My question is 2 fold:
1. Unable to understand why this formula gives IV values as 0 for everything. What have I done wrong?
factor_vars <- colnames(train_data)
all_iv <- data.frame(VARS=factor_vars, IV=numeric(length(factor_vars)),STRENGTH=character(length(factor_vars)),stringsAsFactors = F)
for (factor_var in factor_vars){
all_iv[all_iv$VARS == factor_var, "IV"] <-
InformationValue::IV(X=train_data[, factor_var], Y=train_data$Survived)
all_iv[all_iv$VARS == factor_var, "STRENGTH"] <-
attr(InformationValue::IV(X=train_data[, factor_var], Y=train_data$Survived), "howgood")
}
all_iv <- all_iv[order(-all_iv$IV), ]
2. I am trying to create my own function to calculate IV values for multiple columns in 1 go so that I do not have to do repetitive task however when I run the following formula I get count of total 0 and total 1 instead of items grouped by like I requested. Again, what is that I am doing wrong in this example?

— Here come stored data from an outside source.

Calculated properties

1. RbCoMnCl6 (P1): r2SCAN+U+rVV10 mean net atomic charge of Rb from Bader analysis 0.89 e, mean net atomic charge of Co from Bader analysis 1.28 e, mean net atomic charge of Mn from Bader analysis 1.62 e, mean net atomic charge of Cl from Bader analysis -0.63 e
2. CuAu2Al2 (Pmmn): r2SCAN mean net atomic charge of Cu from Bader analysis 0.20 e, mean net atomic charge of Au from Bader analysis -1.98 e, mean net atomic charge of Al from Bader analysis 1.87 e
3. ZnGe2Cl6 (C2/c): r2SCAN+rVV10 mean net atomic charge of Zn from Bader analysis 1.19 e, mean net atomic charge of Ge from Bader analysis 1.17 e, mean net atomic charge of Cl from Bader analysis -0.59 e
4. NaLi6BiO6 (R-3m): r2SCAN mean net atomic charge of Na from Bader analysis 0.89 e, mean net atomic charge of Li from Bader analysis 0.88 e, mean net atomic charge of Bi from Bader analysis 2.54 e, mean net atomic charge of O from Bader analysis -1.45 e
5. Pd5AgSi (P4/mmm): r2SCAN mean net atomic charge of Pd from Bader analysis -0.25 e, mean net atomic charge of Ag from Bader analysis 0.14 e, mean net atomic charge of Si from Bader analysis 1.11 e
6. CaScSi3O8(OH) (P-1): r2SCAN mean net atomic charge of Ca from Bader analysis 1.66 e, mean net atomic charge of Sc from Bader analysis 2.17 e, mean net atomic charge of H from Bader analysis 0.66 e, mean net atomic charge of Si from Bader analysis 3.33 e, mean net atomic charge of O from Bader analysis -1.61 e
7. Ag4Au4Sn (I4/mmm): r2SCAN mean net atomic charge of Ag from Bader analysis 0.13 e, mean net atomic charge of Au from Bader analysis -0.27 e, mean net atomic charge of Sn from Bader analysis 0.57 e
8. Nb4NiC2 (Cmcm): r2SCAN mean net atomic charge of Nb from Bader analysis 1.30 e, mean net atomic charge of Ni from Bader analysis -1.37 e, mean net atomic charge of C from Bader analysis -1.92 e
9. GdPS (Pnma): r2SCAN mean net atomic charge of Gd from Bader analysis 1.85 e, mean net atomic charge of P from Bader analysis -0.56 e, mean net atomic charge of S from Bader analysis -1.29 e
10. Zn4B6O12Te (I-43m): r2SCAN mean net atomic charge of Zn from Bader analysis 1.20 e, mean net atomic charge of B from Bader analysis 2.45 e, mean net atomic charge of O from Bader analysis -1.57 e, mean net atomic charge of Te from Bader analysis -0.59 e
11. Sc6GaSi2 (Immm): r2SCAN mean net atomic charge of Sc from Bader analysis 1.11 e, mean net atomic charge of Ga from Bader analysis -2.44 e, mean net atomic charge of Si from Bader analysis -2.12 e
12. Ni3Al4 (Ia-3d): r2SCAN mean net atomic charge of Ni from Bader analysis -2.39 e, mean net atomic charge of Al from Bader analysis 1.79 e
13. TbMnGe (Pnma): r2SCAN mean net atomic charge of Tb from Bader analysis 1.42 e, mean net atomic charge of Mn from Bader analysis 0.23 e, mean net atomic charge of Ge from Bader analysis -1.65 e
14. Sc2Mn3Si4 (P21/c): r2SCAN mean net atomic charge of Sc from Bader analysis 1.48 e, mean net atomic charge of Mn from Bader analysis 0.29 e, mean net atomic charge of Si from Bader analysis -0.96 e
15. Sc3Pt2Ga9 (Immm): r2SCAN mean net atomic charge of Sc from Bader analysis 1.54 e, mean net atomic charge of Pt from Bader analysis -1.47 e, mean net atomic charge of Ga from Bader analysis -0.19 e
16. Nb2PtZn3 (P63/mmc): r2SCAN mean net atomic charge of Nb from Bader analysis 0.89 e, mean net atomic charge of Pt from Bader analysis -1.58 e, mean net atomic charge of Zn from Bader analysis -0.07 e
17. Ca3Zn8In (R3m): r2SCAN mean net atomic charge of Ca from Bader analysis 1.30 e, mean net atomic charge of Zn from Bader analysis -0.46 e, mean net atomic charge of In from Bader analysis -0.20 e
18. AcOsAl4Si2 (P4/mmm): r2SCAN mean net atomic charge of Ac from Bader analysis 1.60 e, mean net atomic charge of Os from Bader analysis -5.00 e, mean net atomic charge of Al from Bader analysis 1.78 e, mean net atomic charge of Si from Bader analysis -1.86 e
19. La2Ni4Ga5 (Fmmm): r2SCAN mean net atomic charge of La from Bader analysis 1.46 e, mean net atomic charge of Ni from Bader analysis -0.55 e, mean net atomic charge of Ga from Bader analysis -0.15 e
20. Sc6C2Se3S (C2/m): r2SCAN mean net atomic charge of Sc from Bader analysis 1.70 e, mean net atomic charge of C from Bader analysis -2.27 e, mean net atomic charge of Se from Bader analysis -1.37 e, mean net atomic charge of S from Bader analysis -1.54 e
21. Ca2MgPt4Ga3 (P-4m2): r2SCAN mean net atomic charge of Ca from Bader analysis 1.45 e, mean net atomic charge of Mg from Bader analysis 1.57 e, mean net atomic charge of Pt from Bader analysis -1.40 e, mean net atomic charge of Ga from Bader analysis 0.37 e
22. Co2GaAl (Fm-3m): r2SCAN mean net atomic charge of Co from Bader analysis -1.09 e, mean net atomic charge of Ga from Bader analysis 0.18 e, mean net atomic charge of Al from Bader analysis 2.00 e
23. C12H5Cl2F4Hg2NO2 (P21): r2SCAN+rVV10 mean net atomic charge of N from Bader analysis 0.36 e, mean net atomic charge of H from Bader analysis 0.09 e, mean net atomic charge of Hg from Bader analysis 0.76 e, mean net atomic charge of C from Bader analysis 0.20 e, mean net atomic charge of O from Bader analysis -0.49 e, mean net atomic charge of Cl from Bader analysis -0.51 e
24. SrPt2Zn3 (P6/mmm): r2SCAN mean net atomic charge of Sr from Bader analysis 1.40 e, mean net atomic charge of Pt from Bader analysis -1.13 e, mean net atomic charge of Zn from Bader analysis 0.29 e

train_data %>% group_by(train_data[[3]]) %>%
summarise(zero = sum(train_data[[2]]==0),
one = sum(train_data[[2]]==1))
I get output
zero one
1 549 342
2 549 342
3 549 342
where as I would anticipate an answer like:
zero one
1 80 136
2 97 87
3 372 119
what is wrong with my code?
3. Is there any pre built function which can give IV values for all columns? On searching I found iv.mult function but I can not get it to work. Any suggestion would be great.